Analyses by the team were informed by a quarter-century of weather data and rested upon the framework of the "first-ever hydrologic model of campus, which we built," says McKeehan. Those simulations revealed that the plan, fully implemented, would capture fully 20 percent of campus runoff year-round and cut the peak runoff rate by 11 percent during exceptionally heavy rainstorms.
"This is an innovative, maintainable, green-infrastructure solution that will make Stevens a better neighbor in Hoboken, reducing runoff into an already heavily taxed system," notes civil engineering professor Leslie Brunell, who is also advising the team.
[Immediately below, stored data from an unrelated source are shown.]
Relaxed crystal structures

TiTa3B4 (Pmm2), relaxed in r2SCAN+rVV10:
{"group": "Pmm2", "cell": {"a": 3.122, "b": 3.261, "c": 8.634}, "sites": [["Ti", "1a", 0, 0, 0], ["Ta", "1b", 0, 0.5, 0.4997], ["Ta", "1c", 0.5, 0, 0.288], ["Ta", "1d", 0.5, 0.5, 0.794], ["B", "1a", 0, 0, 0.7071], ["B", "1b", 0, 0.5, 0.2007], ["B", "1c", 0.5, 0, 0.5867], ["B", "1d", 0.5, 0.5, 0.0837]]}

TiB2 (P6/mmm), relaxed in r2SCAN+rVV10:
{"group": "P6/mmm", "cell": {"a": 3.023, "c": 3.215}, "sites": [["Ti", "1a", 0, 0, 0], ["B", "2d", "1/3", "2/3", 0.5]]}

Ti2InB2 (P-6m2), relaxed in r2SCAN+rVV10:
{"group": "P-6m2", "cell": {"a": 3.065, "c": 7.87}, "sites": [["Ti", "2g", 0, 0, 0.1944], ["B", "1c", "1/3", "2/3", 0], ["B", "1e", "2/3", "1/3", 0], ["In", "1d", "1/3", "2/3", 0.5]]}

TiBCl (P-3m1), relaxed in r2SCAN+rVV10:
{"group": "P-3m1", "cell": {"a": 3.136, "c": 9.495}, "sites": [["Ti", "2c", 0, 0, 0.1589], ["B", "2d", "1/3", "2/3", -0.0016], ["Cl", "2d", "1/3", "2/3", 0.3346]]}

TiBF (P-3m1), relaxed in r2SCAN+rVV10:
{"group": "P-3m1", "cell": {"a": 2.976, "c": 7.93}, "sites": [["Ti", "2c", 0, 0, 0.1956], ["B", "2d", "1/3", "2/3", -0.0025], ["F", "2d", "1/3", "2/3", 0.3549]]}

TiF2 (Fm-3m), relaxed in r2SCAN+rVV10:
{"group": "Fm-3m", "cell": {"a": 5.113}, "sites": [["Ti", "4a", 0, 0, 0], ["F", "8c", 0.25, 0.25, 0.25]]}

TiF2 (P-3m1), no spin, relaxed in r2SCAN+rVV10:
{"group": "P-3m1", "cell": {"a": 2.762, "c": 5.1}, "sites": [["Ti", "1a", 0, 0, 0], ["F", "2d", "1/3", "2/3", 0.2636]]}

ScTiB2Cl2 (P3m1), relaxed in PBEsol:
{"group": "P3m1", "cell": {"a": 3.168, "c": 10.079}, "sites": [["Ti", "1a", 0, 0, 0.1485], ["Sc", "1a", 0, 0, 0.83], ["B", "1b", "1/3", "2/3", -0.0076], ["B", "1c", "2/3", "1/3", 0.0004], ["Cl", "1b", "1/3", "2/3", 0.3091], ["Cl", "1c", "2/3", "1/3", 0.6588]]}

Ti2NbB4Cl2 (P-3m1), relaxed in r2SCAN+rVV10:
{"group": "P-3m1", "cell": {"a": 3.128, "c": 12.763}, "sites": [["Nb", "1a", 0, 0, 0], ["Ti", "2c", 0, 0, 0.2458], ["B", "2d", "1/3", "2/3", 0.13], ["B", "2d", "1/3", "2/3", 0.8699], ["Cl", "2d", "1/3", "2/3", 0.3773]]}

TiBF (Cmcm), relaxed in r2SCAN+rVV10:
{"group": "Cmcm", "cell": {"a": 2.916, "b": 14.976, "c": 2.977}, "sites": [["Ti", "4c", 0, 0.0959, 0.25], ["B", "4c", 0, 0.4752, 0.25], ["F", "4c", 0, 0.6879, 0.25]]}

TiBF (Cmcm), relaxed in r2SCAN+rVV10:
{"group": "Cmcm", "cell": {"a": 3.166, "b": 14.248, "c": 2.902}, "sites": [["Ti", "4c", 0, 0.0935, 0.25], ["B", "4c", 0, 0.4734, 0.25], ["F", "4c", 0, 0.8087, 0.25]]}

TiNbB2Cl2 (P3m1), relaxed in PBEsol:
{"group": "P3m1", "cell": {"a": 3.149, "c": 10.064}, "sites": [["Ti", "1a", 0, 0, 0.15], ["Nb", "1a", 0, 0, 0.8518], ["B", "1b", "1/3", "2/3", 0.0073], ["B", "1c", "2/3", "1/3", 0.0029], ["Cl", "1b", "1/3", "2/3", 0.3151], ["Cl", "1c", "2/3", "1/3", 0.6738]]}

The plan works by attacking vulnerable spots on and near campus, including the intersection of Eighth and Hudson streets, Wittpenn Walk, the campus lawn and areas adjacent to the S.C. Williams Library. The team proposes to address these trouble areas by installing environmentally-friendly innovations such as:
- permeable paved areas that alternate paver stones with cracks filled with gravel chips, allowing stormwater to penetrate to a gravel bed that filters the water into surrounding soils;
- strategically placed gardens and cisterns, acting as natural sponges and catch-basins, around campus;
- and swatches of compost mixed into hard-soiled campus lawns to help capture and hold rain and meltwater.
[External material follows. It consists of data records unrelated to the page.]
C 18.657 -18.263 10.772
Si 20.461 -17.634 10.772
C 15.102 -15.741 10.772
C 20.434 -15.745 10.772
Si 18.657 -15.117 10.772
C 13.326 -13.228 10.772
C 18.657 -13.232 10.772
C 23.989 -13.227 10.772
Si 16.88 -12.596 10.772
Si 22.213 -12.595 10.772
C 11.55 -10.702 10.772
C 16.881 -10.704 10.772
C 22.211 -10.703 10.772
Si 13.326 -10.078 10.772
Si 18.657 -10.077 10.772
Si 23.988 -10.077 10.772
C 7.996 -8.189 10.772
C 13.327 -8.19 10.772
C 18.657 -8.19 10.772
C 23.988 -8.19 10.772
C 29.318 -8.189 10.772
Si 9.774 -7.559 10.772
Si 15.104 -7.558 10.772
Si 20.434 -7.558 10.772
Si 25.764 -7.558 10.772
C 9.774 -5.664 10.772
C 15.104 -5.664 10.772
C 20.434 -5.664 10.772
C 25.764 -5.664 10.772
C 31.095 -5.663 10.772
Si 7.998 -5.041 10.772
Si 13.328 -5.04 10.772
Si 18.657 -5.04 10.772
Si 23.987 -5.04 10.772
Si 29.316 -5.041 10.772
C 7.998 -3.151 10.772
C 13.327 -3.151 10.772
C 18.657 -3.151 10.772
C 23.987 -3.151 10.772
C 29.317 -3.151 10.772
Si 6.224 -2.521 10.771
Si 11.552 -2.52 10.772
Si 16.881 -2.52 10.772
Si 22.21 -2.52 10.772
Si 27.539 -2.52 10.772
Si 32.865 -2.523 10.771
C 6.223 -0.625 10.771
C 11.551 -0.625 10.772
C 16.881 -0.625 10.772
C 22.21 -0.625 10.772
C 27.54 -0.625 10.772
C 32.866 -0.626 10.77
Si 2.698 0.009 10.77
Si 8.003 -0.001 10.771
Si 13.329 -0.001 10.772
Si 18.657 -0.001 10.772
Si 23.986 -0.001 10.772
Si 29.314 -0.001 10.772
C 2.671 1.888 10.769
C 7.998 1.887 10.772
C 13.328 1.887 10.772
C 18.657 1.887 10.772
C 23.987 1.887 10.772
C 29.317 1.887 10.772
C 34.644 1.888 10.769
Si 4.454 2.524 10.77
Si 9.777 2.519 10.772
Si 15.105 2.518 10.772
Si 20.434 2.518 10.772
Si 25.763 2.519 10.772
Si 31.09 2.52 10.771
C 4.444 4.414 10.772
C 9.774 4.413 10.772
C 15.104 4.413 10.772
C 20.434 4.413 10.772
C 25.764 4.413 10.772
C 31.094 4.413 10.772
Si 7.999 5.038 10.772
Si 13.328 5.037 10.772
Si 18.657 5.036 10.772
Si 23.987 5.037 10.772
Si 29.316 5.038 10.772
C 7.997 6.926 10.772
C 13.327 6.926 10.772
C 18.657 6.926 10.772
C 23.988 6.926 10.772
C 29.318 6.926 10.772
Si 11.55 7.557 10.772
Si 16.881 7.556 10.772
Si 22.211 7.556 10.772
Si 27.541 7.557 10.772
C 11.55 9.451 10.772
C 16.88 9.452 10.772
C 22.211 9.452 10.772
C 27.542 9.452 10.772
Si 13.326 10.074 10.772
Si 18.657 10.073 10.772
Si 23.988 10.074 10.772
C 13.326 11.964 10.772
C 18.657 11.964 10.772
C 23.989 11.964 10.772
Si 15.102 12.592 10.771
Si 20.435 12.591 10.771
C 15.102 14.49 10.771
C 20.434 14.49 10.772
Si 18.657 15.105 10.77
C 18.656 17.002 10.77
Si 16.877 17.629 10.768
C 5.334 1.888 12.311
C 10.663 1.887 12.311
C 15.992 1.887 12.311
C 21.322 1.887 12.311
C 26.652 1.887 12.311
C 31.982 1.887 12.311
Si 7.115 2.52 12.311
Si 12.441 2.519 12.311
Si 17.769 2.518 12.311
Si 23.098 2.518 12.311
Si 28.427 2.519 12.311
Si 33.752 2.522 12.311
C 7.109 4.414 12.311
C 12.439 4.413 12.311
C 17.769 4.413 12.311
C 23.099 4.413 12.311
C 28.429 4.413 12.311
Si 5.335 5.04 12.311
Si 10.663 5.037 12.311
Si 15.993 5.036 12.311
Si 21.322 5.036 12.311
Si 26.651 5.037 12.311
Si 31.98 5.039 12.311
C 10.662 6.926 12.311
C 15.992 6.926 12.311
C 21.323 6.926 12.311
C 26.653 6.926 12.311
Si 8.886 7.557 12.311
Si 14.215 7.556 12.311
Si 19.546 7.555 12.311
Si 24.876 7.556 12.311
Si 30.206 7.557 12.311
C 8.884 9.451 12.311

In addition, several "green roofs" with rain-absorbing soils, grass and plants would be constructed atop campus structures such as the Howe Center, the campus pump house and the Burchard building.
"Green infrastructure is the key to this plan," notes Fassman-Beck, a leading international expert on green infrastructure technologies. "Most of the systems in it involve vegetation. They call this plan a 'living laboratory' for a reason: the engineered technologies evolve as plants grow."
"Trees and plants actually hold a tremendous amount of water," adds McKeehan.
The students' plan, while ecologically sound, is also grounded in hard engineering science. Team-created video and poster presentations explain the technical details, including digital modeling of water flow through the Stevens campus during storms, water-quality simulations, blueprints for design and comprehensive cost analyses.
"We often worked 40 hours a week on this," notes Herrera, who designed the team's graphics and will continue her Stevens studies as a graduate student in environmental engineering next year.
COMMUNITY IMPACT, LONG-TERM THINKING
In addition to campus officials, the city of Hoboken will be watching the project as well. That's because city officials have already begun building a pilot rainwater-containment project on one side of City Hall — one that incorporates cisterns and rain gardens similar to those in the Stevens team's designs. It's likely Stevens will be involved in that project in the very near future, as well.
"We can do something or do nothing," concludes Smith, who calculated the costs and water-treatment savings produced by the system. "We will spend anyway on existing systems. Our team is saying, 'why not install greener systems that, over the long term, will save money and improve the environment?' "
"This plan will have a long-lasting impact on the Stevens campus and local water quality," adds Race, "and it will provide a base model for future students to build upon. We were very happy to receive recognition from the EPA for our efforts."